Title: From human factors to human actors to human crafters: a meta-design inspired participatory framework for designing in use
Authors: Maceli, Monica Grace
Keywords: Information science;Meta-design theory;End-user computing
Issue Date: Apr-2012
Abstract: Meta-design theory emphasizes that system designers can never anticipate all future uses of their system at design time, when systems are being developed. Rather, end users shape their environments in response to emerging needs at use time. Meta-design theory suggests that systems should therefore be designed to adapt to future conditions in the hands of end users. Meta-designers must provide the flexibility for end users to create and shape their own tools through a process of continuous co-design. Knowing that future use can never be entirely anticipated, this dissertation explored meta-design inspired techniques to help anticipate some use time possibilities at design time. This dissertation describes a series of experiments exploring the use of meta-design inspired guidelines as design heuristics in a continuous, participatory co-design process. The experiments consisted of a laboratory study exploring the effects of the meta-design inspired guidelines and end-user participation on design time ideation, a design exercise employing the guidelines on a redesign of the ipl2 digital library (http://www.ipl2.org), and a diary-keeping exercise with ipl2 end users. These series of experiments contribute needed empirical work to further our understanding of meta-design and related key concepts, such as end user motivation. The empirical work indicated that the meta-design inspired guidelines were useful in sparking future focused design discussion in groups of designers working at design time, as well as to shift the types of design ideas generated towards building features supporting end-user customization and modification in use.
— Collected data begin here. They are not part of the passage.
Sc 2.957 2.21 0.86
Al -5.78 9.195 0.866
Al 5.779 9.195 0.866
Sc -2.957 9.288 0.86
Sc 2.957 9.288 0.86
Al -10.169 7.025 1.826
Al -1.39 7.025 1.826
Al 1.39 7.025 1.826
Al 10.169 7.025 1.826
Al -7.186 6.944 1.862
Al -4.374 6.944 1.862
Al 4.373 6.943 1.862
Al 7.185 6.943 1.862
Al -5.78 4.835 23.697
Sc -2.883 4.805 23.654
Sc 2.883 4.805 23.654
Al 5.779 4.835 23.697
Sc -2.883 11.883 23.654
Sc 2.883 11.883 23.654
Al 0 4.733 23.753
Al 0 11.811 23.753
Al -9.997 7.127 24.718
Al -1.562 7.127 24.718
Al 1.562 7.127 24.718
Al 9.997 7.127 24.718
Al -7.208 7.172 24.718
Al -4.351 7.172 24.718
Al 4.351 7.172 24.718
Al 7.208 7.172 24.718
Al -2.895 4.573 2.745
Al 2.906 4.57 2.744
Al -2.896 11.65 2.741
Al 2.907 11.648 2.742
Sc -5.773 4.562 2.777
Sc 0.006 4.615 2.779
Sc 5.784 4.561 2.776
Sc 0.005 11.693 2.778
Al -1.416 2.219 3.405
Al 1.431 2.221 3.411
Al -1.418 9.296 3.407
Al 1.429 9.297 3.405
Al -7.215 9.278 3.472
Al -4.332 9.279 3.474
Al 4.344 9.276 3.466
Al 7.23 9.279 3.469
Al 0.008 6.981 4.349
Al 0.008 14.062 4.346
Sc -8.665 6.964 4.356
Al -5.77 6.963 4.354
Sc -2.876 6.969 4.364
Sc 2.89 6.963 4.356
Al 5.786 6.958 4.352
Sc 8.681 6.964 4.354
Al -7.208 4.611 5.224
Al -4.321 4.612 5.228
Al -1.436 4.622 5.223
Al 1.454 4.619 5.22
Al 4.345 4.605 5.228
Al 7.235 4.606 5.222
Al -1.433 11.697 5.215
Al 1.46 11.693 5.212
Al -2.871 2.251 5.982
Sc 0.01 2.257 5.973
Al 2.896 2.253 5.983
Sc -5.762 9.313 6.011
Al -2.868 9.325 6
Sc 0.01 9.331 5.967
Al 2.897 9.33 5.976
Sc 5.793 9.311 5.991
Al 4.343 6.944 6.859
Al 7.242 6.949 6.856
Al -10.105 6.965 6.859
Al -7.21 6.955 6.859
Al -4.308 6.96 6.873
Al -1.428 6.971 6.876
Al 1.452 6.964 6.869
Al 10.132 6.967 6.858
Sc -2.882 11.684 7.733
Al 0.019 11.688 7.734
Sc 2.923 11.688 7.74
Ta 1.168 5.423 19.605
Ta -1.168 12.397 19.598
Ta 3.505 3.7 19.928
Ta 1.168 10.715 19.925
Ta 1.168 1.975 20.578
Ta -1.168 9.043 20.679
Ta 3.505 0.404 20.795
Ta 1.168 7.555 21.127
Ta -1.168 14.535 21.217
Ta 3.505 5.944 21.599
Ta 1.168 12.956 21.637
Ta 1.168 4.356 22.191
Ta -1.168 11.411 22.24
Ta 3.505 2.773 22.625
Ta 1.168 9.84 22.735
Ta 1.168 1.181 23.117
Ta -1.168 8.231 23.313
Ta 1.168 15.207 23.519
Ta 1.168 6.631 23.84
Ta -1.168 13.655 23.969
Ta 3.505 5.051 24.353
Ta 1.168 12.104 24.443
Ta 1.168 3.485 24.878
Ta -1.168 10.537 24.968
Ta 3.505 1.933 25.351
Ta 1.168 8.958 25.481

One form of the boundary (Ta208), relaxed in r2SCAN:
208
Lattice="9.3474 0 0 -2.3369 15.5888 0 0 0 26.2008" pbc="T T T"
Ta 1.164 9.659 0.046
Ta 5.846 9.644 0.06
Ta 1.176 1.013 0.287
Ta 5.842 0.993 0.297
Ta -1.184 8.06 0.593
Ta 3.52 8.063 0.601
Ta 1.179 15.032 0.657
Ta 5.836 15.064 0.691
Ta 1.172 6.507 0.998
Ta 5.842 6.459 1.073
Ta 3.513 13.541 1.186
Ta -1.175 13.582 1.251
Ta 3.472 4.852 1.685
Ta 8.211 4.861 1.665
Ta 5.857 11.946 1.745
Ta 1.155 11.961 1.721
Ta 5.848 3.261 1.946
Ta 1.166 3.224 1.989
Ta -1.17 10.405 2.199
Ta 3.507 10.403 2.209
Ta 3.357 1.633 2.375
Ta 8.33 1.632 2.378
Ta 1.169 8.848 2.711
Ta 5.837 8.858 2.783
Ta 5.847 0.723 3.434
Ta 3.523 7.256 3.363
Ta 8.156 7.27 3.362
Ta 1.321 14.21 3.362
Ta 5.686 14.205 3.384
Ta 1.157 5.521 3.538
Ta 1.175 0.035 3.736
Ta 5.842 5.586 3.731
Ta 3.488 12.585 3.907
Ta -1.161 12.655 3.934
Ta 4.347 3.349 4.375
Ta 7.354 3.354 4.372
Ta 1.183 11.283 4.656
Ta 5.82 11.312 4.67
Ta 1.173 2.929 4.862
Ta -1.168 9.73 4.86
Ta 3.507 9.702 4.898
Ta 3.517 0.841 5.181
Ta 8.188 0.845 5.181
Ta 1.166 7.825 5.233
Ta 5.835 7.715 5.357
Ta -0.558 5.465 5.693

This research contributes an understanding of the desirable properties of a successful meta-design system, in relation to the customization features and functions, as well as the motivations of end-user crafters. Meta-designers must anticipate future end user needs enough to provide the necessary tools for end users to customize the system at use time. This dissertation demonstrates that methods at design time can help to shift design thinking towards such future modifications in the hands of end users. This begins to bridge theory and practice in the research area of meta-design, by exploring new design methods to bring meta-design concerns, such as future customizability, to the forefront of design time work.
Description: Thesis (PhD, Information science)--Drexel University, 2012.